A word-for-word transcription of the records is required.

Stored items
* * *

tetragonal CoPO₄ (I-4, #82) was studied in r²SCAN+U, where its atomic volume equals 15.3 Å³/atom.

hexagonal K₂SO₄ (P6₃mc, #186) was studied in r²SCAN, where its atomic volume equals 16.8 Å³/atom. In the lab, K2SO4 (Pnma) shows a volume of 15.22 Å³/atom (100 K, diffraction).

Within r²SCAN, B2 CsH is found to have an atomic volume of 27.8 Å³/atom. In the lab, CsH (Fm-3m) shows a volume of 32.40 Å³/atom (diffraction).

Within r²SCAN+U, Ba2MnScO5 (Pbam) is found to have an atomic volume of 14.9 Å³/atom.

orthorhombic Mo₃Se₂S₄ (Cmcm, #63) was studied in r²SCAN, where its atomic volume equals 20.0 Å³/atom.

Within r²SCAN+rVV10, tetragonal WMnCsCl₇ (P4₂/mmc, #131) is found to have an atomic volume of 25.9 Å³/atom.

Within HSE, monoclinic W₂HfO₈ (C2/m, #12) is found to have an atomic volume of 17.0 Å³/atom.

tetragonal Ta₂GdGe₂ (I4/mmm, #139) was studied in r²SCAN, where its atomic volume equals 19.6 Å³/atom.

Within r²SCANh, tetragonal YNaCl₄ (I4₁/a, #88) is found to have an atomic volume of 24.8 Å³/atom.

Within r²SCAN, orthorhombic CoVB (Pnma, #62) is found to have an atomic volume of 9.3 Å³/atom.

orthorhombic FeSi₂ (Cmcm, #63) was studied in r²SCAN, where its atomic volume equals 12.4 Å³/atom. In the lab, FeSi2 (P4/mmm) shows a volume of 12.47 Å³/atom (diffraction).

TiNbSi (P4/mbm) was studied in r²SCAN, where its atomic volume equals 15.8 Å³/atom.

rhombohedral AlMg₂SbO₆ (R3, #146) was studied in r²SCAN, where its atomic volume equals 10.2 Å³/atom.

Within r²SCAN, tetragonal AlIr₂Mn₂ (P4/mmm, #123) is found to have an atomic volume of 13.9 Å³/atom.

orthorhombic VRb₃Se₄ (Pnma, #62) was studied in r²SCAN+rVV10, where its atomic volume equals 33.1 Å³/atom.

rhombohedral WTeO₆ (R-3, #148) was studied in r²SCAN+D4, where its atomic volume equals 12.0 Å³/atom.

Computed values

monoclinic BiSbGe2O7 [No. 5]
functional: revTPSS
remark: doubtful: it includes the strain energy of another functional's geometry
energy of mixing ΔE_mix (reference states: Bi2Ge2O7 and Sb2Ge2O7, both in space group C2/m): -2.067 meV atom⁻¹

Simulation summary

With SevenNet-0 (machine-learned potential), we obtain for Cd5ZnS4Se2 in Pmm2, No. 25 a formation enthalpy of -0.65 eV atom⁻¹.
Calculations on TiGeN2O in Cc with OFR2 yield a formation enthalpy of -1.28 eV atom⁻¹.
Calculations on In2SSeTe in Cm, No. 8 with DFT-LDA (remark: doubtful: it includes the strain energy of another functional's geometry) yield a formation enthalpy of -0.40 eV atom⁻¹.
With rSCAN, we obtain for Zr3Ti3SiAs2 in P-62m, No. 189 (remark: doubtful: it includes the strain energy of another functional's geometry) a formation enthalpy of -1.07 eV atom⁻¹.
Calculations on ordered Zn0.25Cd0.75ZrBi in I4mm, No. 107 with r2SCAN meta-GGA yield a formation enthalpy of -0.31 eV atom⁻¹.
Calculations on AgBS2 in I-42d with PET-OMat-S+D3(BJ) (machine-learned potential) yield a formation enthalpy of -0.35 eV atom⁻¹.
With HSE06 hybrid DFT, we obtain for CoGaS in Pmn21 a formation enthalpy of -0.23 eV atom⁻¹.
With vdW-DF2, we obtain for ordered Y2Hf0.5Zr0.5P3 in Cmmm, No. 65 a formation enthalpy of -1.51 eV atom⁻¹.
Calculations on ordered LiTlS0.5Te1.5 in C2, No. 5 with mBEEF yield a formation enthalpy of -0.62 eV atom⁻¹.
Calculations on MgAgSn in F-43m with BEEF-vdW (remark: doubtful: it includes the strain energy of another functional's geometry) yield a formation enthalpy of -0.08 eV atom⁻¹.
Calculations on BaBe2Sb2 in I4/mmm, No. 139 with SCAN yield a formation enthalpy of -0.39 eV atom⁻¹.
With WC, we obtain for ordered MgYCuAs1.5P0.5 in Cm, No. 8 (remark: doubtful: it includes the strain energy of another functional's geometry) a formation enthalpy of -0.86 eV atom⁻¹.
Calculations on SrFe2SiP in I4mm, No. 107 with vdW-DF-cx yield a formation enthalpy of -0.67 eV atom⁻¹.
With SOGGA, we obtain for InScO3 in R3c (remark: doubtful: it includes the strain energy of another functional's geometry) a formation enthalpy of -2.57 eV atom⁻¹.
Calculations on LaCo2Ga2 in I4/mmm, No. 139 with r²SCAN+rVV10 yield a formation enthalpy of -0.33 eV atom⁻¹.
Calculations on InGa3AlP5 in Imm2 with DFT (PBEsol) yield a formation enthalpy of -0.39 eV atom⁻¹.
With RPA@r²SCAN, we obtain for AlB2N2P in I-4m2, No. 119 a formation enthalpy of -0.69 eV atom⁻¹.
Calculations on strontium aluminate in P2_1/m, No. 11 with r²SCAN+rVV10 yield a formation enthalpy of -3.33 eV atom⁻¹. As measured, SrAl2O4 (P21) has a formation enthalpy of -2338.9 kJ/mol (298 K).
With DFT-LDA, we obtain for Ge2Si3 in R3m a formation enthalpy of 0.02 eV atom⁻¹.
With PET-OMat-S (machine-learned potential), we obtain for Ta2Si in P63/mmc a formation enthalpy of -0.19 eV atom⁻¹. Measurements on Ta2Si (I4/mcm) find a formation enthalpy of -127 kJ/mol, or -0.438 eV/atom (298 K).
Calculations on RbInBr6 in P1, No. 1 with mBEEF yield a formation enthalpy of -1.12 eV atom⁻¹.
With PET-OMat-S (machine-learned potential), we obtain for LaCuZnGa2 in I-4m2 a formation enthalpy of -0.48 eV atom⁻¹.
With r²SCAN+D4, we obtain for Sr2CdI6 in P-31m, No. 162 a formation enthalpy of -1.75 eV atom⁻¹.
Calculations on MgLaZn2Cd in I-4m2, No. 119 with r2SCAN meta-GGA yield a formation enthalpy of -0.32 eV atom⁻¹.
Calculations on ordered RbCd0.5Zn0.5F3 in Fm-3m, No. 225 with GAM yield a formation enthalpy of -2.60 eV atom⁻¹.
With DFT (PBEsol), we obtain for Ti6RhNi in Pm-3 a formation enthalpy of -0.33 eV atom⁻¹.
Calculations on ordered Cd0.25Zn0.75S in P-4m2, No. 115 with DFT (PBEsol) yield a formation enthalpy of -0.77 eV atom⁻¹.
Calculations on AgAuSn in F-43m, No. 216 with AM05 yield a formation enthalpy of 0.02 eV atom⁻¹.
With DFT (PBEsol), we obtain for Ti6CdCu2 in Fmmm, No. 69 a formation enthalpy of -0.07 eV atom⁻¹.
With revTPSS, we obtain for Ga2Al4Sb3As3 in Pmm2 (remark: doubtful: it includes the strain energy of another functional's geometry) a formation enthalpy of -0.20 eV atom⁻¹.
With SCAN+rVV10, we obtain for TaRhNi in P6_3/mmc, No. 194 a formation enthalpy of -0.45 eV atom⁻¹.
Calculations on Sc2PbSnO6 in R3 with DFT-LDA yield a formation enthalpy of -2.80 eV atom⁻¹.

* * *

REPLY:
tetragonal CoPO₄ (I-4, #82) was studied in r²SCAN+U, where its atomic volume equals 15.3 Å³/atom.

hexagonal K₂SO₄ (P6₃mc, #186) was studied in r²SCAN, where its atomic volume equals 16.8 Å³/atom. In the lab, K2SO4 (Pnma) shows a volume of 15.22 Å³/atom (100 K, diffraction).

Within r²SCAN, B2 CsH is found to have an atomic volume of 27.8 Å³/atom. In the lab, CsH (Fm-3m) shows a volume of 32.40 Å³/atom (diffraction).

Within r²SCAN+U, Ba2MnScO5 (Pbam) is found to have an atomic volume of 14.9 Å³/atom.

orthorhombic Mo₃Se₂S₄ (Cmcm, #63) was studied in r²SCAN, where its atomic volume equals 20.0 Å³/atom.

Within r²SCAN+rVV10, tetragonal WMnCsCl₇ (P4₂/mmc, #131) is found to have an atomic volume of 25.9 Å³/atom.

Within HSE, monoclinic W₂HfO₈ (C2/m, #12) is found to have an atomic volume of 17.0 Å³/atom.

tetragonal Ta₂GdGe₂ (I4/mmm, #139) was studied in r²SCAN, where its atomic volume equals 19.6 Å³/atom.

Within r²SCANh, tetragonal YNaCl₄ (I4₁/a, #88) is found to have an atomic volume of 24.8 Å³/atom.

Within r²SCAN, orthorhombic CoVB (Pnma, #62) is found to have an atomic volume of 9.3 Å³/atom.

orthorhombic FeSi₂ (Cmcm, #63) was studied in r²SCAN, where its atomic volume equals 12.4 Å³/atom. In the lab, FeSi2 (P4/mmm) shows a volume of 12.47 Å³/atom (diffraction).

TiNbSi (P4/mbm) was studied in r²SCAN, where its atomic volume equals 15.8 Å³/atom.

rhombohedral AlMg₂SbO₆ (R3, #146) was studied in r²SCAN, where its atomic volume equals 10.2 Å³/atom.

Within r²SCAN, tetragonal AlIr₂Mn₂ (P4/mmm, #123) is found to have an atomic volume of 13.9 Å³/atom.

orthorhombic VRb₃Se₄ (Pnma, #62) was studied in r²SCAN+rVV10, where its atomic volume equals 33.1 Å³/atom.

rhombohedral WTeO₆ (R-3, #148) was studied in r²SCAN+D4, where its atomic volume equals 12.0 Å³/atom.

Computed values

monoclinic BiSbGe2O7 [No. 5]
functional: revTPSS
remark: doubtful: it includes the strain energy of another functional's geometry
energy of mixing ΔE_mix (reference states: Bi2Ge2O7 and Sb2Ge2O7, both in space group C2/m): -2.067 meV atom⁻¹

Simulation summary

With SevenNet-0 (machine-learned potential), we obtain for Cd5ZnS4Se2 in Pmm2, No. 25 a formation enthalpy of -0.65 eV atom⁻¹.
Calculations on TiGeN2O in Cc with OFR2 yield a formation enthalpy of -1.28 eV atom⁻¹.
Calculations on In2SSeTe in Cm, No. 8 with DFT-LDA (remark: doubtful: it includes the strain energy of another functional's geometry) yield a formation enthalpy of -0.40 eV atom⁻¹.
With rSCAN, we obtain for Zr3Ti3SiAs2 in P-62m, No. 189 (remark: doubtful: it includes the strain energy of another functional's geometry) a formation enthalpy of -1.07 eV atom⁻¹.
Calculations on ordered Zn0.25Cd0.75ZrBi in I4mm, No. 107 with r2SCAN meta-GGA yield a formation enthalpy of -0.31 eV atom⁻¹.
Calculations on AgBS2 in I-42d with PET-OMat-S+D3(BJ) (machine-learned potential) yield a formation enthalpy of -0.35 eV atom⁻¹.
With HSE06 hybrid DFT, we obtain for CoGaS in Pmn21 a formation enthalpy of -0.23 eV atom⁻¹.
With vdW-DF2, we obtain for ordered Y2Hf0.5Zr0.5P3 in Cmmm, No. 65 a formation enthalpy of -1.51 eV atom⁻¹.
Calculations on ordered LiTlS0.5Te1.5 in C2, No. 5 with mBEEF yield a formation enthalpy of -0.62 eV atom⁻¹.
Calculations on MgAgSn in F-43m with BEEF-vdW (remark: doubtful: it includes the strain energy of another functional's geometry) yield a formation enthalpy of -0.08 eV atom⁻¹.
Calculations on BaBe2Sb2 in I4/mmm, No. 139 with SCAN yield a formation enthalpy of -0.39 eV atom⁻¹.
With WC, we obtain for ordered MgYCuAs1.5P0.5 in Cm, No. 8 (remark: doubtful: it includes the strain energy of another functional's geometry) a formation enthalpy of -0.86 eV atom⁻¹.
Calculations on SrFe2SiP in I4mm, No. 107 with vdW-DF-cx yield a formation enthalpy of -0.67 eV atom⁻¹.
With SOGGA, we obtain for InScO3 in R3c (remark: doubtful: it includes the strain energy of another functional's geometry) a formation enthalpy of -2.57 eV atom⁻¹.
Calculations on LaCo2Ga2 in I4/mmm, No. 139 with r²SCAN+rVV10 yield a formation enthalpy of -0.33 eV atom⁻¹.
Calculations on InGa3AlP5 in Imm2 with DFT (PBEsol) yield a formation enthalpy of -0.39 eV atom⁻¹.
With RPA@r²SCAN, we obtain for AlB2N2P in I-4m2, No. 119 a formation enthalpy of -0.69 eV atom⁻¹.
Calculations on strontium aluminate in P2_1/m, No. 11 with r²SCAN+rVV10 yield a formation enthalpy of -3.33 eV atom⁻¹. As measured, SrAl2O4 (P21) has a formation enthalpy of -2338.9 kJ/mol (298 K).
With DFT-LDA, we obtain for Ge2Si3 in R3m a formation enthalpy of 0.02 eV atom⁻¹.
With PET-OMat-S (machine-learned potential), we obtain for Ta2Si in P63/mmc a formation enthalpy of -0.19 eV atom⁻¹. Measurements on Ta2Si (I4/mcm) find a formation enthalpy of -127 kJ/mol, or -0.438 eV/atom (298 K).
Calculations on RbInBr6 in P1, No. 1 with mBEEF yield a formation enthalpy of -1.12 eV atom⁻¹.
With PET-OMat-S (machine-learned potential), we obtain for LaCuZnGa2 in I-4m2 a formation enthalpy of -0.48 eV atom⁻¹.
With r²SCAN+D4, we obtain for Sr2CdI6 in P-31m, No. 162 a formation enthalpy of -1.75 eV atom⁻¹.
Calculations on MgLaZn2Cd in I-4m2, No. 119 with r2SCAN meta-GGA yield a formation enthalpy of -0.32 eV atom⁻¹.
Calculations on ordered RbCd0.5Zn0.5F3 in Fm-3m, No. 225 with GAM yield a formation enthalpy of -2.60 eV atom⁻¹.
With DFT (PBEsol), we obtain for Ti6RhNi in Pm-3 a formation enthalpy of -0.33 eV atom⁻¹.
Calculations on ordered Cd0.25Zn0.75S in P-4m2, No. 115 with DFT (PBEsol) yield a formation enthalpy of -0.77 eV atom⁻¹.
Calculations on AgAuSn in F-43m, No. 216 with AM05 yield a formation enthalpy of 0.02 eV atom⁻¹.
With DFT (PBEsol), we obtain for Ti6CdCu2 in Fmmm, No. 69 a formation enthalpy of -0.07 eV atom⁻¹.
With revTPSS, we obtain for Ga2Al4Sb3As3 in Pmm2 (remark: doubtful: it includes the strain energy of another functional's geometry) a formation enthalpy of -0.20 eV atom⁻¹.
With SCAN+rVV10, we obtain for TaRhNi in P6_3/mmc, No. 194 a formation enthalpy of -0.45 eV atom⁻¹.
Calculations on Sc2PbSnO6 in R3 with DFT-LDA yield a formation enthalpy of -2.80 eV atom⁻¹.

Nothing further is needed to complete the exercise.